The chemistry behind the sol-gel synthesis of complex oxide nanoparticles for bio-imaging applications

The formation of nanoparticles in hydrolytic and non-hydrolytic reactions in organic media is treated as a borderline case of coordination chemistry equilibria. Metal cation complexes with O-donor ligands, such as metal alkoxides or beta-diketonates and carboxylates, experience normally no kinetic hinders in re-structuring and aggregation. The steps of hydrolysis and condensation constitute in this case parts of one and the same kinetic phenomenon. Introduction of oxo-ligands during the first steps of hydrolytic or thermal decomposition leads thus in homogeneous processes to well-defined oligonuclear oxo-species. The structure of the latter is originating from the densest possible packing of cations and ligands and is not in any mean related to the structure of the original precursor molecules. The oxo-alkoxide molecules serve apparently as nuclei for the formation of larger aggregates that become phase separated and can be referred to as Micelles Templated by Self-Assembly of Ligands.
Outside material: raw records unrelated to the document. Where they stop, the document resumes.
First-principles data

Calculations on a sheet of Sn2AsPCl2 with DFT-r2SCAN yield a lattice constant a of 4.014 Å, a lattice constant b of 6.946 Å, a mean distance to the nearest neighbour of 2.406 Å and a height between the outermost atoms of 3.528 Å.

When NaNO3 (R-3c) is measured, a = 5.07, c = 16.829 Å (soda niter (calcite type), 298 K, X-ray diffraction) and the density is 2.261 g/cm³ (soda-niter). With DFT-PBEsol, we obtain for nitratine (sodium nitrate) (R-3c) a lattice constant a of 5.118 Å, a lattice constant c of 16.55 Å, a density of 2.257 g/cm³, a mean distance to the nearest neighbour of 1.487 Å, a shortest distance from Na to its first shell of neighbours of 2.404 Å and a longest distance from Na to its first shell of neighbours of 2.404 Å.

With DFT (LDA), we obtain for HfTi3Se8 (P-4m2) (at 1 GPa) a lattice constant a of 4.391 Å, a lattice constant c of 12.71 Å, a density of 6.461 g/cm³ and a mean distance to the nearest neighbour of 2.546 Å.

In the lab, Si (cubic, Fd-3m) at ambient pressure shows a density of 2.33 g/cm³ (298 K). With DFT-PBE, we obtain for simple cubic silicon (at 10 GPa) a lattice constant a of 2.465 Å, a density of 3.112 g/cm³, a mean distance to the nearest neighbour of 2.465 Å and a shortest distance from Si to another atom of 2.465 Å.

Calculations on W2MoS9 (Cmmm) (at 1.5 GPa) with DFT-PBE yield a lattice constant a of 9.047 Å, a lattice constant b of 15.66 Å, a lattice constant c of 4.648 Å, a density of 3.792 g/cm³, a mean distance to the nearest neighbour of 2.330 Å and a shortest distance from S to its first shell of neighbours of 2.324 Å.

With DFT-r2SCAN, we obtain for Si8CGe7 (Amm2) (+1% uniaxial strain along [100]) a lattice constant a of 3.860 Å, a lattice constant b of 15.24 Å, a lattice constant c of 10.74 Å, a density of 3.915 g/cm³, a mean distance to the nearest neighbour of 2.274 Å and a shortest distance from Si to its first shell of neighbours of 1.941 Å.

With DFT-PBE, we obtain for a sheet of HfSnSeS3 a lattice constant a of 7.390 Å, a lattice constant b of 13.05 Å, a mean distance to the nearest neighbour of 2.584 Å, a height between the outermost atoms of 3.272 Å, a shortest distance from Sn to its first shell of neighbours of 2.581 Å and a longest distance from Sn to its first shell of neighbours of 2.683 Å.

With DFT-PBEsol, we obtain for Al4P2BiSb (Pmm2) a lattice constant a of 4.133 Å, a lattice constant b of 8.267 Å, a lattice constant c of 5.864 Å, a density of 4.149 g/cm³, a mean distance to the nearest neighbour of 2.484 Å and a shortest distance from Bi to its first shell of neighbours of 2.669 Å.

| formula | symmetry | case | method | average volume per atom [Å3/atom] | experiment |
|---|---|---|---|---|---|
| rock-salt ZrN | Fm-3m | +2% biaxial strain in the (001) plane | DFT-PBEsol | 12 | unstrained ZrN (Fm-3m): volume = 11.99 Å³/atom (diffraction) |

Simulation summary

We ran r2SCAN on calcium ferrite-type NaScTiO₄ and found that its formation energy is -3.24 eV/atom.
We ran r²SCAN+rVV10 on Cd₅Al₄S₁₁ in C2 and found that its formation energy is -1.02 eV/atom.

Simulation summary

When Hf2CAs (P63/mmc) is calculated with DFT-r2SCAN, the E_f is -1.10 eV atom⁻¹.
DFT results

With r²SCAN+rVV10, we obtain for the band of the bend of SiH bonded to three Si (2 modes per cell) at the reacting site after the step Si-H* + HfBr4 → Si-HfBr3* + HBr on H/Si(100)-(2×1) at 1 ML coverage (one H on each dimerized Si) (in-plane cell area of 1.2 nm²) (remark: not checked against measurements; this method's intensities are noisy on Si and Ge, and weak ones by twofold or more; the product may have lower forms) an infrared intensity (per cell, field normal to the surface) of 0.3 km/mol.
With PBEsol, we obtain for the band of the twist of NH2 bonded to Hf and N (mixed with the rock of NH2 bonded to Hf and N; bend of NH bonded to Hf and N; one mode per cell) at the reacting site after the step O-HfCl3* + N2H4 → O-HfCl2(NHNH2)* + HCl (earlier: HfCl4 binds at O-H and loses Cl as HCl) on α-cristobalite SiO2(101) with 4.9 single silanols per nm² (1.6 nm² cell) (remark: not checked against measurements; the product may have lower forms) an infrared intensity (per cell, field normal to the surface) of 5.4 km/mol.
Calculations on the band of the bend of OH bonded to two Al (the 3rd highest in wavenumber of 3 such; one mode per cell) at the reacting site before the step O-H* + SiMe3(NMe2) → O-SiMe3* + HNMe2 on hydroxylated α-Al2O3(0001) (15.3 bridging OH/nm²) (in-plane cell area of 1.4 nm²) with PBEsol (remark: not checked against measurements; less sure, as it couples to atoms that were held) yield an infrared intensity (per cell, field normal to the surface) of 7.6 km/mol.
With PBEsol, we obtain for the band of the wag of NH2 bonded to two Si (one mode per cell) at the reacting site before the step N-MoF5* + NH3 → N-MoF4(NH2)* + HF (earlier: MoF6 binds at N-H and loses F as HF; one surface proton had also moved) on β-Si3N4(0001) covered with NH2 (6.0 nm⁻²) and NH (6.0 nm⁻²) (in-plane cell area of 1.5 nm²) (remark: not checked against measurements) an infrared intensity (per cell, field normal to the surface) of 9.3 km/mol.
Simulation summary

Br$_3$ClRb$_4$ in Pm-3m, +2.4% [110] uniaxial strain / HSE06 hybrid DFT / computed smallest direct gap 5.468 eV / energy relative to the unstrained cell 1.038 meV/atom / uniaxial stress, positive in tension 0.340 GPa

The core of the latter is practically always crystalline or at least short-order organized, while the shell is, in the hydrolytic approach, constructed of hydrated amorphous oxide and ligands that stabilize the colloid via interaction with the solvent. The thermal treatment either in solution or for a dry xerogel is thus indispensable for preparation of fully crystalline particles and offers also an opportunity to control the final size of the particles via further aggregation. To guarantee the formation of complex oxide nanoparticles, the conditions insuring phase separation for each component have to be achieved. This means that the use of stoichiometric or super-stoichiometric quantities of water is required together with a solvent guaranteeing minimal solubility of hydrolyzed species. The approaches to complex oxide phases and oxides doped with lanthanide cations are discussed.